Typically the problem is designed for 20 hours of work. I prefer to give students a full week to work on it, with the understanding that they are not expected or supposed to work full-time. However, some students still do so, and end up getting incredibly stressed and not sleeping well for a week. The alternative is giving them only three days, but this runs a high risk of the exam period colliding with other activities (illness or another exam), which lowers the accuracy of the measurement.

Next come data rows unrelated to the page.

Relaxed surfaces of FeNi2O4 (Fd-3m)

Miller indices refer to the conventional cell with roughly a = 8.2 Å. A slab's termination, or an adsorbate's site, needn't be the most stable one. Unless it was free, the lattice is the bulk crystal's, which may come from another functional.

A (100) slab (12 Fe, 24 Ni and 48 O atoms, net moment 24 μB), relaxed in r2SCAN:
84
Lattice="8.1918 0 0 0 8.1918 0 0 0 26.4277" pbc="T T F"
O 7.948 0.199 7.87
O 2.291 5.944 7.87
O 1.909 2.161 7.992
O 0.139 3.983 7.992
O 6.014 6.298 7.992
O 4.226 8.037 7.992
Ni 8.175 2.096 8.126
Ni 2.065 4.048 8.126
Ni 4.152 6.145 8.139
Ni 6.088 8.191 8.139
O 6.24 1.88 8.285
O 4 4.264 8.285
Fe 1.024 7.168 8.316
Fe 3.154 1.108 8.917
Fe 7.085 5.035 8.917
O 0.103 6.242 9.887
O 1.945 8.093 9.887
O 6.181 0.066 10.137
Ni 6.133 2.038 10.121
O 8.091 2.003 10.126
O 4.172 2.116 10.124
O 6.068 4.028 10.124
O 2.149 4.141 10.126
Ni 4.107 4.105 10.121
O 4.059 6.078 10.137
Ni 8.12 0.065 10.251
Ni 2.12 6.079 10.251
Fe 1.024 3.072 11.175
Fe 5.12 7.168 11.214
O 6.07 2.114 12.037
O 4.17 4.03 12.037
Ni 2.043 -0.001 12.206
O 2.11 1.951 12.207
Ni 4.078 2.037 12.15
Ni 6.161 4.107 12.15
O 8.13 4.193 12.207
Ni 0.005 6.145 12.206
O 1.978 6.227 12.182
O 0.07 8.109 12.182
O 4.009 0.057 12.263
O 6.23 6.087 12.263
Fe 7.141 1.024 13.214
Fe 3.099 5.12 13.214
O 2.11 0.097 14.221
Ni 2.043 2.049 14.222
O 4.009 1.991 14.165
O 0.07 2.131 14.246
O 1.978 4.013 14.246
Ni 0.005 4.095 14.222
O 6.23 4.153 14.165
O 8.13 6.047 14.221
Ni 4.078 0.011 14.278
Ni 6.161 6.133 14.278
O 4.17 6.21 14.391
O 6.07 8.126 14.391
Fe 5.12 3.072 15.214
Fe 1.024 7.168 15.252
Ni 8.12 1.983 16.176
Ni 2.12 4.161 16.176
Ni 6.133 0.01 16.307
O 8.091 0.045 16.301
O 6.181 1.982 16.29
O 4.059 4.162 16.29
O 2.149 6.099 16.301
Ni 4.107 6.134 16.307
O 6.068 6.212 16.304
O 4.172 8.124 16.304
O 1.945 2.146 16.541
O 0.103 3.997 16.541
Fe 3.154 0.94 17.511
Fe 7.085 5.204 17.511
O 6.24 0.168 18.142
Fe 1.024 3.072 18.112
O 4 5.976 18.142
Ni 6.088 2.049 18.289
Ni 4.152 4.095 18.289
Ni 2.065 6.192 18.302
Ni 8.175 8.144 18.302
O 4.226 2.203 18.436
O 6.014 3.941 18.436
O 0.139 6.257 18.435
O 1.909 8.078 18.435
O 7.948 1.848 18.558
O 2.291 4.295 18.558

A (100) slab (6 Fe, 12 Ni and 24 O atoms, net moment 12 μB), relaxed in r2SCAN with the first 14 atoms held:
42
Lattice="5.7925 0 0 0 5.7925 0 0 0 25.4745" pbc="T T F"
Fe 4.344 2.896 11.166
O 0.1 0 12.119
O 2.796 0 12.119
Ni 1.448 1.448 12.19
Ni 1.448 4.344 12.19
O 0.1 2.896 12.261
O 2.796 2.896 12.261
Fe 4.344 0 13.214
O 1.448 1.548 14.167
Ni 0 2.896 14.238
Ni 2.896 2.896 14.238
O 1.448 4.244 14.167
O 4.344 1.548 14.309
O 4.344 4.244 14.309
Fe 1.448 0.879 7.928
O 2.935 2.731 7.892
O 5.754 2.731 7.892
O 3.036 5.751 7.988
O 5.653 5.751 7.988
Ni 4.344 1.402 8.085
Ni 4.344 4.19 8.054
Fe 1.448 3.152 8.992
O 1.448 1.399 9.928
O 4.344 4.383 10.038
O 4.344 1.354 10.074
Ni 2.935 5.791 10.132
Ni 5.754 5.791 10.132
O 1.448 4.51 10.212
Fe 1.448 0.004 15.176
O 3.018 0.001 16.181
O 5.671 0.001 16.181
Ni 4.344 1.438 16.237
O 2.989 2.898 16.242
O 5.699 2.898 16.242
Ni 4.344 4.358 16.234
Fe 1.448 2.897 17.37
O 4.344 1.2 18.088
O 4.344 4.591 18.083
Ni 0.011 0 18.163
Ni 2.885 0 18.163
O 1.448 1.229 18.29
O 1.448 4.563 18.29

A (310) slab (16 Fe, 32 Ni and 64 O atoms, net moment 30.7 μB), relaxed in r2SCAN:
112
Lattice="8.1918 0 0 0 12.9524 0 0 0 24.5914" pbc="T T F"
O 6.289 2.403 7.057
O 6.205 9.6 7.064
Ni 4.514 2.641 7.376
O 7.82 12.021 7.582
O 4.233 4.434 7.673
Fe 7.242 0.996 7.788
Ni 6.207 4.515 7.781
Ni 6.078 11.231 7.836
O 8.131 4.679 7.994
O 4.194 11.139 8.041
Fe 5.758 8.313 8.207
O 6.326 6.482 8.322
O 2.171 0.082 8.39
O 1.879 6.575 8.391
Ni 0.024 6.454 8.494
Ni 3.981 12.91 8.574
O 5.823 12.916 8.603
Fe 3.025 5.194 8.89
O 3.975 1.808 8.972
O 8.173 8.277 8.955
Ni 1.973 8.391 9.045
Fe 0.947 11.723 8.952
O 0.08 1.889 9.061
Ni 2.01 1.87 9.079
O 4.034 8.568 9.09
O 1.945 3.767 9.619
O 1.954 10.278 9.631
Ni 0 3.894 9.667
O 6.249 3.938 9.681
Ni 4.04 10.386 9.729
O 6.143 10.384 9.692
Ni 6.12 5.846 10.298
O 4.116 5.888 10.309
Fe 5.142 2.57 10.365
O 8.101 5.78 10.374
Fe 7.262 9.058 10.42
O 4.118 12.168 10.443
Ni 6.12 12.272 10.461
O 8.134 12.334 10.476
Ni 4.054 7.77 10.908
O 2.005 1.336 10.989
Ni 8.183 1.263 10.99
O 6.083 7.73 10.988
O 2.04 7.867 10.963
O 6.17 1.214 11.089
O 0.059 3.18 11.44
O 3.952 9.671 11.488
Ni 2.053 3.23 11.584
Ni 1.993 9.722 11.648
O 4.035 3.3 11.706
Fe 1.013 6.506 11.689
Fe 3.013 12.945 11.772
O 0.052 9.783 11.864
O 2.191 5.129 12.249
Ni 4.079 5.182 12.218
O 5.963 5.257 12.209
O 6.287 11.709 12.343
O 1.867 11.581 12.383
Ni 8.175 11.656 12.373
O 4.148 7.055 12.727
Fe 7.109 3.894 12.819
O 8.131 0.586 12.885
Ni 6.089 7.116 12.943
Fe 5.109 10.332 12.903
Ni 6.149 0.656 13.007
O 8.048 7.168 13.103
O 4.155 0.705 13.152
O 2.074 2.672 13.503
O 6.101 2.55 13.602
Ni 4.087 2.623 13.601
O 6.136 8.971 13.629
O 1.987 9.108 13.603
Ni 8.15 9.068 13.684
O 4.038 4.504 14.115
Ni 2.024 4.566 14.131
O 0.022 4.67 14.148
Fe 1.046 1.315 14.226
Fe 3.166 7.78 14.172
O 4.005 11.058 14.218
O 0.02 10.95 14.283
Ni 2.024 10.992 14.293
O 2.047 6.454 14.899
Ni 8.136 6.452 14.863
O 2.154 12.9 14.911
Ni 4.096 12.945 14.925
O 6.041 0.119 14.972
O 6.05 6.56 14.96
O 4.176 1.997 15.53
Ni 6.106 2.015 15.513
O 8.13 8.27 15.502
Ni 6.069 8.447 15.547
O 8.071 2.077 15.619
Fe 5.043 5.115 15.639
O 4.077 8.562 15.636
Fe 7.121 11.644 15.702
O 1.728 3.922 15.989
Ni 8.076 3.928 16.018
Ni 4.12 10.384 16.097
O 6.266 3.803 16.201
O 5.975 10.263 16.2
O 2.23 10.356 16.269
Fe 1.662 8.525 16.384
O 0.098 5.7 16.551
O 4.035 12.159 16.597
Fe 3.146 2.889 16.803
Ni 1.982 5.607 16.755
Ni 2.111 12.323 16.811
O 0.137 12.404 16.919
O 3.724 4.817 17.01
Ni 0.418 1.244 17.216
O 2.193 1.483 17.535
O 2.109 7.238 17.528

A (311) slab (10 Fe, 20 Ni and 40 O atoms, net moment 16.7 μB), relaxed in r2SCAN with the first 23 atoms held:
70
Lattice="5.7925 0 0 -2.8962 9.6058 0 0 0 25.9362" pbc="T T F"
O 4.344 3.809 10.86
O 0.1 8.702 10.903
O 2.796 8.702 10.903
Ni 4.344 0.437 11.456
O -0.1 1.777 12.01
O 2.996 1.777 12.01
O 1.448 6.67 12.053
O -1.448 6.61 12.181
Fe 1.448 4.803 12.383
Ni 4.344 3.056 12.691
Ni 0 7.859 12.691
Ni 2.896 7.859 12.691
Fe 1.448 1.31 13
O 1.448 9.109 13.202
O -1.448 9.048 13.33
O -0.1 4.336 13.373
O 2.996 4.336 13.373
Ni -1.448 5.676 13.926
O 4.344 2.304 14.522
O -0.1 7.016 14.48
O 2.996 7.016 14.48
O 1.448 2.243 14.65
Fe 4.344 0.437 14.853
O -1.448 5.934 7.184
O 0.047 0.887 7.306
O 2.849 0.887 7.306
O 1.448 5.918 7.368
Ni 1.448 1.98 7.794
Fe 4.344 4.193 7.766
Ni -0.015 7.018 7.815
Ni 2.911 7.018 7.815
Fe 4.344 0.524 8.02
O 0.127 3.465 8.327
O 2.77 3.465 8.327
O -1.448 8.13 8.271
O 1.448 8.182 8.294
Ni 1.448 4.828 8.961
O 4.344 1.358 9.647
O 0.083 6.128 9.593
O 2.813 6.128 9.593
O 1.448 1.395 9.655
Fe -1.448 9.127 9.895
Ni 0.009 2.612 10.198
Ni 2.887 2.612 10.198
Ni 1.448 7.423 10.224
Fe -1.448 5.669 10.571
O 1.448 3.905 10.686
Ni -0.001 3.509 15.18
Ni 2.897 3.509 15.18
Ni -1.448 8.291 15.175
Fe 1.448 6.562 15.444
O 4.344 4.761 15.712
O 1.448 4.719 15.798
O -2.818 9.572 15.806
O -0.078 9.572 15.806
Ni 1.448 1.293 16.39
O 0.099 2.622 17.018
O 2.797 2.622 17.018
O -1.448 7.549 17.139
O 1.448 7.553 17.169
Fe -1.448 5.616 17.427
Ni 1.448 3.934 17.63
Ni -0.004 8.769 17.619
Ni 2.9 8.769 17.619
Fe 4.344 1.969 17.732
O 1.448 0.287 18.022
O 4.344 0.219 18.278
O 0.066 5.145 18.38
O 2.83 5.145 18.38
Ni 1.448 6.339 18.584

A (210) slab (12 Fe, 24 Ni and 48 O atoms, net moment 21.9 μB), relaxed in r2SCAN with the first 34 atoms held:
84
Lattice="8.1918 0 0 -4.0959 9.1587 0 0 0 25.2571" pbc="T T F"
O 6.215 3.758 10.733
O 0.071 8.211 10.67
O 1.977 3.569 10.797
Ni 0 3.663 10.765
Ni 2.048 8.243 10.765
O 4.025 8.275 10.86
Fe 5.12 2.29 11.223
O 1.977 1.011 11.649
O -0.071 5.464 11.586
O 6.215 0.821 11.713
Ni 0 0.916 11.681
Ni -2.048 5.495 11.681
O 4.167 5.527 11.776
Fe -1.024 8.701 12.139
O 0.071 2.716 12.502
Ni 2.048 2.748 12.597
O -2.119 7.232 12.629
Ni 4.096 7.327 12.597
O 2.119 7.422 12.565
O 4.025 2.779 12.692
Fe 1.024 5.953 13.055
O 4.025 9.127 13.418
Ni 6.144 0 13.513
O 2.119 4.484 13.544
Ni 4.096 4.579 13.513
O 6.073 4.674 13.481
O 4.167 0.032 13.608
Fe -1.024 3.206 13.971
O 4.167 6.379 14.334
Ni 4.096 1.832 14.429
O 2.119 1.927 14.397
Ni -2.048 6.411 14.429
O 6.073 1.737 14.46
O -0.071 6.443 14.524
O 2.02 6.014 7.131
O 6.082 2.684 7.998
O 2.192 2.924 8.04
Fe 1.546 4.578 7.972
O 3.744 8.354 7.976
Ni 2.011 7.579 8.057
Ni 4.143 2.857 8.158
O 0.124 7.482 8.212
Fe 7.174 1.25 8.459
O 2.174 0.11 8.913
Ni 6.15 4.508 8.917
O 4.21 4.592 8.897
O 0.017 4.663 8.948
Ni 3.992 0.004 8.994
O 1.74 9.147 9.002
Fe -3.109 7.869 9.255
O 4.002 1.749 9.739
O -2.033 6.351 9.733
Ni 2.017 1.85 9.765
Ni -0.019 6.455 9.822
O 2.027 6.499 9.8
O 0.035 1.833 9.886
Fe 3.115 5.044 10.315
Fe 1.032 0.486 14.849
O 4.071 3.626 15.256
Ni 2.066 3.683 15.318
O -1.988 8.19 15.339
O 0.087 3.81 15.363
Ni 0 8.243 15.366
O 1.999 8.336 15.403
Fe 3.158 6.908 15.881
O 4.193 0.915 16.234
Ni 0.022 5.503 16.235
Ni 6.124 0.967 16.254
O 2.096 5.444 16.334
O -0.116 1.038 16.351
O -2.094 5.609 16.373
Fe 5.081 4.029 16.854
O 1.763 2.67 17.025
O -0.161 7.209 16.98
Ni -0.075 2.808 17.07
Ni -1.977 7.34 17.142
O 6.305 2.655 17.196
O 4.321 7.415 17.312
Fe 3.169 1.555 17.637
Ni 0.43 0.034 17.819
O 0.16 4.501 17.833
Ni 2.115 4.331 17.943
O -1.852 9.116 18.11
O 3.819 3.464 18.158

It is a good idea to have the exam problem ready several weeks before it is handed out to the students, and to have your TAs perform trial runs to detect errors or unexpectedly difficult areas.
On-premise written exam
The traditional exam format where you put all your students in a gym hall (or equivalent) with a problem sheet, and have them sit there for 3-4 hours. Today, these are often held in a digital version, where the problem set is given to the students as a PDF. Never use editable PDFs. These are a trap. The software support is still very spotty, so depending on which client the students use (browser, Acrobat Reader, Evince, Foxit, etc), your client may or may not be able to read what they put in. There’s also the risk the LMS will screw it up for some reason. I have many horror stories, and I can’t really blame the students. Today I would always suggest handing out non-editable PDFs and instruct the students to use Xournal++ (or similar) to directly just draw or add text on top of the PDF, then export to a (non-editable) PDF at the end. This will be readable with any PDF reader with high probability.